I will now turn the call over to Ira Palti, President and CEO of Ceragon.
With me on the call is Tali Idan, CFO.
In the second quarter we flew past the top end of our target range reaching an all time record of $55 million in revenue. Bookings remained very strong and our book-to-bill was great than one even with a big jump in Q2 revenue. We continue to benefit from the growing worldwide demand for high capacity protocol. In addition to growing demand for extension and upgrades with our high capacity solutions for Ceragon Networks I’m pleased to say that we are seeing a migration to all IP cellular beginning earlier than we originally expected. Geographically most of the strength is coming from the APAC region. In addition to the well known wireless boom in India we are seeing excellent growth from other parts of the region.
For example, during Q2 we added an important new customer in Vietnam and we extended the scope of our relationship with Digital in the Philippines to include our IP solution for the first time. Digital is starting to use next generation cellular base stations which includes native IP interfaces in the parallel IP backhaul network using our IP map solution. Growth in Latin America in Q2 reflects total on business from a leading operator in Mexico which was a 10% customer for the quarter.
As we expected North America continues to be the only weak spot, a continuation of the pattern which began in Q1. We believe that North America will remain weak through the balance of 2008 for both carrier business and private networks. In 2009 we expect improvements led by the growth in mobile data networks resulting from the high data usage caused by the new iPhone launch and similar devices. In addition once the merger of Sprint Zoom and Clearwire receives the required regulatory approvals later this year and the new organization and its working methods are finalized, the new Clearwire could provide a boost to North American demand next year. EMEA made a smaller contribution to revenues in Q2 but this relates to timing rather than demand issues. Our bookings from EMEA continue to be strong and we do not see any slowdown in this region.
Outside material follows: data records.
DFT results

At the HSE level, InTaSe4 (P2/c) shows a formation energy of -0.59 eV/atom.
According to HSE12+SOC, ZrPt2Se3Te3 (P3m1) has a density of states within about 0.2 eV of the Fermi level of 0.119 states/eV per atom.
At the MACE-MPA-0 (machine-learned potential) level, SrMgTaPt2 (I-4m2) shows a formation energy of -0.59 eV/atom.
At the GGA-PBEsol level, In5NP3As (Imm2) (under uniaxial strain of -3% in the [100] direction) shows a calculated band gap of 0.00 eV.
At the LDA level, BiSc3In2N6 (P3m1) shows a hole mass (harmonic mean over directions) of 0.554 m_e.
At the GGA-PBEsol level, Au2AgZn (P4/mmm) shows a bulk modulus of 143 GPa.
At the r²SCAN level, Cd2Zn5Te7 (R3m) shows a hole mass (harmonic mean over directions) of 0.309 m_e.
According to PET-OMAD-S (machine-learned potential), CsGaTe2 (C2) has a lowest optical phonon at the zone centre (negative if imaginary) of 17.37 cm⁻¹.
According to HSEsol, SnGeSi (P-3m1) (+1.5% (0001) biaxial strain) has a calculated band gap of 0.00 eV.
At the HISS level, Al3NPSb (P3m1) shows a calculated band gap of 0.00 eV.
At the GGA-PBEsol level, 2H-ZnSe (-1.5% (10-10) biaxial strain) shows a volume of 22.0 Å³/atom. In the lab, unstrained ZnSe (P63mc) shows a volume of 22.39 Å³/atom (diffraction).
At the GGA-PBEsol level, HfSi (P63/mmc) shows a density of states within about 0.2 eV of the Fermi level of 0.164 states/eV per atom, a Drude plasma energy (mean over directions) of 2.151 eV, a Drude plasma energy (in the basal plane) of 1.652 eV, a Drude plasma energy (along c) of 2.903 eV, a resistivity times mean free path, ρλ (mean over directions) of 57.91 10⁻¹⁶ Ω m² and a resistivity times mean free path, ρλ (in the basal plane) of 86.08 10⁻¹⁶ Ω m².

Compound, Symmetry, Theory, Remark, Bulk modulus [GPa]
La2Y3ScTe6 (lanthanum yttrium scandium telluride), "C2/m, monoclinic", DFT-r2SCAN, -, 62
ScIn2CrO6, R3, PET-OMat-S (machine-learned potential), -, 164
Nb3PtS8 (niobium platinum sulfide), "P-3m1, trigonal", HSE06+D3(BJ), -, 53
Al2B2GaInSb6, "C2, monoclinic", DFT-PBEsol, -, 61
Sc-Ru-Zn compound Sc2RuZn2, "I4/mmm, tetragonal", PET-MAD-S 1.6 (machine-learned potential), doubtful: it relaxed to a cell whose proportions differ from the given one's by over 8%, 96
Ru-Co-Ni-Al compound Ru3Co3Ni2Al4, "P2/m, monoclinic", DFT-PBEsol, -, 217
Mo-Ru-Ni compound Mo2Ru3Ni, "P-6m2, hexagonal", MACE-MPA-0 (machine-learned potential), -, 257
Ba3Sr2SnS6 (barium strontium tin sulfide), "C2, monoclinic", PET-MAD-S 1.6 (machine-learned potential), -, 43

First-principles data

ordered In$_{0.5}$Al$_{0.5}$N (R$\bar{3}$m, rhombohedral) / DFT (PBEsol) / volume 10.4 Å³ per atom
VW$_2$C$_2$ (Immm, orthorhombic) / HSE12s+SOC / volume 10.9 Å³ per atom
Zn$_6$S$_5$Se (Pmm2, orthorhombic) / hybrid DFT (HSE06) / volume 20.5 Å³ per atom
TaSiC$_2$ (R3m, rhombohedral) / DFT (LDA) / volume 11.9 Å³ per atom
Cu$_2$GeSe$_3$ (Cmc2$_1$, orthorhombic) / DFT (r2SCAN) / volume 21.6 Å³ per atom [measured: Cu2GeSe3 (Cc): volume = 21.48 Å³/atom (293 K, diffraction)]
NiCd (Pnma, orthorhombic) / hybrid DFT (HSE06) / volume 15.0 Å³ per atom [measured: NiCd (Fd-3m): volume = 15.39 Å³/atom (diffraction)]
ordered GaP$_{0.25}$As$_{0.25}$Sb$_{0.5}$ (Amm2, orthorhombic) / DFT (LDA) / volume 24.2 Å³ per atom
Ba$_2$Sb$_2$Se$_5$ (P2$_1$/c, monoclinic) / DFT (r2SCAN) / volume 32.9 Å³ per atom
V$_4$SnC$_2$Se (P$\bar{6}$m2, hexagonal) / LDA+U / volume 12.5 Å³ per atom
Hg3SnS2Te2 (P3m1), at 6 GPa / hybrid DFT (HSE06) / volume 28.6 Å³ per atom
GeC (P$\bar{6}$m2, hexagonal) / GFN1-xTB (tight binding) / volume 12.7 Å³ per atom
Y$_6$InSnC$_2$ (Fm$\bar{3}$m, cubic) / DFT (PBEsol) / volume 22.8 Å³ per atom
Ba$_2$Zn$_3$Si (P$\bar{6}$m2, hexagonal) / DFT (PBEsol) / volume 26.5 Å³ per atom
Rh$_2$PtCu$_3$ (Amm2, orthorhombic) / r2SCAN+SOC / volume 13.0 Å³ per atom
CaTi$_2$Ir$_2$ (I4/mmm, tetragonal), 2.5 GPa / DFT (PBEsol) / volume 18.7 Å³ per atom
TiCoGe (P$\bar{6}$2m, hexagonal), -2.4% axial strain in the [11$\bar{2}$0] direction / DFT (PBEsol) / volume 13.1 Å³ per atom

Our OEM revenues continue to grow rapidly and OEM business accounted for almost 37% of total revenue, the highest for any quarter so far. In addition, we recently announced the strategic partnership with ECI Telecom in which ECI will resell our backhaul solution. A few days ago we announced the major joint customer ELRO, a utilities company which is building a nationwide WiMAX network in Denmark. This three-year frame agreement is one example of the strength we see coming from outside Asia both in Europe and Australia. In Q2 we had a much higher proportion of business through OEM from Asia and of larger deal size which affected our margin. This shift also changes a little bit of P&L model going forward. Tali will discuss this in more detail. In addition to the shift in mix we face a weaker dollar. We were able to mitigate some of the impact and even managed to report a slight sequential increase in profits despite those challenges.
This quarter we introduced our next generation platform of radios which enable us to continue our product cost reduction trend. We started shipping the new platform to India during this quarter and are continuing to ramp up production rapidly. With a strong demand on a global basis execution remains the critical success factor and we continue to emphasize technological innovation in the IP backhaul space as well as continuous product cost reduction with stringent expense control. Looking ahead we expect to continue our growth in the second half of the year and we are revising our 2008 target to better than 35% growth and revenue on top of a very strong 2007.
Now I would like to turn the call over to Tali.
In Q2 revenues grew 48% to a new record of $55.2 million compared to $37.3 million in Q2 of 2007. GAAP income was $15.5 million or $0.40 per diluted share which included an $11.2 million income tax benefit related to the creation of deferred tax assets. I will explain the tax situation in detail in a moment. Excluding stock-based compensation and tax benefits, non-GAAP net income in Q2 grew 50% to $4.9 million compared to $3.3 million in Q2 of 2007. Non-GAAP EPS was $0.30 compared to $0.11 in Q2 last year on a much higher share count.